• **YOUR GOAL**:
According to the midterm answers script, which feature has the strongest correlation with the target?

• **EXCERPT**:
_ _ _ _ _ _ _

Midterm Answers Script

# A. Import the libraries you will need

from sklearn.datasets import fetch_california_housing
import numpy as np
import pandas as pd
from sklearn.preprocessing import StandardScaler as ss
from sklearn.linear_model import LinearRegression, Ridge, Lasso
from sklearn.model_selection import KFold
from sklearn.metrics import mean_squared_error

# B. Create your DoKFold

def DoKFold(model, X, y, k, standardize, random_state):
    if standardize:
        from sklearn.preprocessing import StandardScaler as SS
        ss = SS()

    kf = KFold(n_splits=k, shuffle=True, random_state=random_state)

    train_scores = []
    test_scores = []

    train_mse = []
    test_mse = []

    for idxTrain, idxTest in kf.split(X):
        Xtrain = X[idxTrain, :]
        Xtest = X[idxTest, :]
        ytrain = y[idxTrain]
        ytest = y[idxTest]

        if standardize:
            Xtrain = ss.fit_transform(Xtrain)
            Xtest = ss.transform(Xtest)

        model.fit(Xtrain, ytrain)

        ytest_pred = model.predict(Xtest)
        ytrain_pred = model.predict(Xtrain)

        train_scores.append(model.score(Xtrain, ytrain))
        test_scores.append(model.score(Xtest, ytest))

        train_mse.append(np.mean((ytrain - ytrain_pred) ** 2))
        test_mse.append(np.mean((ytest - ytest_pred) ** 2))

    return train_scores, test_scores, train_mse, test_mse

# C. Import the the California Housing data

data = fetch_california_housing()

# D.

# 1. set up X as your features from data.data
X = data.data
# 2. create a names object from data.feature_names
X_names = data.feature_names
# 3. set up y as your target from data.target
y = data.target
# 4. use pandas to create a data frame from your features and names object
df = pd.DataFrame(X, columns=X_names)

df

### 15. ###

# Which of the below features is most strongly correlated with the target?
# MedInc (median income)

# 1. create a data frame that has all of your features as well as your target
X_corr = df.copy()
# 2. calculate the correlations of all variables
X_corr.corr()

### 16. ###

# If the features are standardized, the correlations from the previous
# question do not change.

# 1. fit transform your features
Xs = ss.fit_transform(X)
# 2. create a data frame with the transformed data
Xs_df = pd.DataFrame(Xs, columns=columns)
# 3. add your target to the data frame
Xsy_df = Xs_df.copy()

_ _ _ _ _ _ _

• **DATA EXCERPT**:
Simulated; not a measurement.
{"formula": "C14H11N5", "space_group": "P-1", "property": "orbital make-up of the electronic states", "method": {"name": "r²SCAN+rVV10, with Löwdin's projections of the states", "program": "our DFT code", "known_error": "In our tests on 61 crystals, our DFT code and VASP agreed within 0.05 eV on a centre and 1 point on a share nine times in ten, but another choice of orbitals often changes a share by 10 to 60% of itself, and typically moves a centre by 0.1 eV, or by 0.3 for an early metal's d and 0.7 for a metal's p."}, "notes": ["Our DFT code projects the states on free atoms' orbitals, made orthogonal by Löwdin's method, and our own script averages over energy, so counts and shares are approximate.", "A shell's centre is the mean energy of the middle 80% of its filled states, over all its element's atoms, and its marks are the means around their 10% and 90% points. Its count includes its share of the bonds, so a formally empty shell has one too.", "Energies are from the valence-band top, and states are counted down to −12 eV. A shell may have gaps between its marks, so its centre is a mean and needn't be a level. Weight in a distant band can pull a mark far out, and the centre too.", "The shares of the highest filled and the lowest empty state are means over any states that are degenerate with them. Those within 0.3 eV can differ, since a flatter band nearby can outweigh that state.", "The rest of the states lies in shells that aren't named, such as most elements' outer s, or in no orbital, as between the atoms.", "The remaining notes are on the crystal's structure and ground state.", "In a crystal of molecules, the gap in r²SCAN+rVV10 was typically 35 to 45% narrower than by G₀W₀ in our tests."], "caution": "Some of these results are doubtful; see the notes after them.", "structure": {"cell": {"a": 7.842, "b": 8.433, "c": 9.457, "alpha": 107.97, "beta": 105.88, "gamma": 94.15}, "sites": [["C", "2i", 0.0426, 0.4356, 0.2625], ["C", "2i", 0.0544, 0.3045, 0.1357], ["C", "2i", 0.055, 0.8762, 0.1445], ["C", "2i", 0.0728, 0.7388, 0.012], ["C", "2i", 0.0966, 0.4719, 0.755], ["C", "2i", 0.1042, 0.9545, 0.7018], ["C", "2i", 0.1105, 0.0796, 0.8435], ["C", "2i", 0.1919, 0.0811, 0.3881], ["C", "2i", 0.214, 0.6441, 0.0291], ["C", "2i", 0.2246, 0.512, 0.9006], ["C", "2i", 0.347, 0.6686, 0.1745], ["C", "2i", 0.3472, 0.832, 0.5937], ["C", "2i", 0.3802, 0.0505, 0.8551], ["C", "2i", 0.4341, 0.6956, 0.6448], ["H", "2i", 0.1049, 0.368, 0.6564], ["H", "2i", 0.1433, 0.4648, 0.3757], ["H", "2i", 0.164, 0.234, 0.1498], ["H", "2i", 0.2334, 0.7791, 0.4868], ["H", "2i", 0.3168, 0.1476, 0.4795], ["H", "2i", 0.3317, 0.4389, 0.9167], ["H", "2i", 0.3355, 0.604, 0.6534], ["H", "2i", 0.4432, 0.9147, 0.5722], ["H", "2i", 0.4968, 0.6293, 0.5593], ["H", "2i", 0.4631, 0.2504, 0.2409], ["H", "2i", 0.475, 0.9381, 0.1087], ["N", "2i", 0.0422, 0.1288, 0.4158], ["N", "2i", 0.205, 0.9611, 0.2624], ["N", "2i", 0.2789, 0.9392, 0.7121], ["N", "2i", 0.2865, 0.1371, 0.9382], ["N", "2i", 0.4622, 0.6732, 0.2836]], "relaxed_in": "r²SCAN+rVV10", "starting_structure": "a measured one from the Crystallography Open Database"}, "values": {"filled_shells": {"C 2p": {"electrons_per_atom": 2.7, "centre_eV": -4.79, "lower_mark_eV": -9.6, "upper_mark_eV": -1.0}, "H 1s": {"electrons_per_atom": 0.7, "centre_eV": -5.28, "lower_mark_eV": -10.2, "upper_mark_eV": -2.6}, "N 2p": {"electrons_per_atom": 3.6, "centre_eV": -3.57, "lower_mark_eV": -9.3, "upper_mark_eV": -0.5}}, "shares_within_0.3_eV_of_the_valence_band_top_percent": {"N 2p": 47, "C 2p": 46, "the rest": 6}, "shares_within_0.3_eV_of_the_conduction_band_bottom_percent": {"C 2p": 73, "N 2p": 24, "the rest": 3}, "shares_of_the_highest_filled_state_percent": {"C 2p": 79, "N 2p": 20, "the rest": 1}, "shares_of_the_lowest_empty_state_percent": {"C 2p": 73, "N 2p": 23, "the rest": 3}}, "ground_state": {"method": "r²SCAN+rVV10", "program": "our DFT code", "energy_above_hull_meV_per_atom": 215, "magnetic_order": "none"}, "notes_on_the_results": {"notes": ["What a shell has below the lowest energy that is counted, as in the 2s bands of N, O and F, is left out, so its count can be short. That limit may run through a band here, so the marks and centres of H 1s may depend on it.", "The remaining notes are on the crystal's structure and ground state.", "Its volume ends 5% smaller than in the measured structure from which it began. The calculation leaves out thermal and zero-point expansion."]}, "run_times": {"this_property": ["Our DFT code, r²SCAN+rVV10 single point with density of states (60 atoms, 48 k-points, 392-point k-mesh for the density of states): 3.2 min on 16 vCPUs (Intel Xeon)."]}}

_ _ _ _ _ _ _

• **EXERCISE SOLUTION**:
MedInc (median income)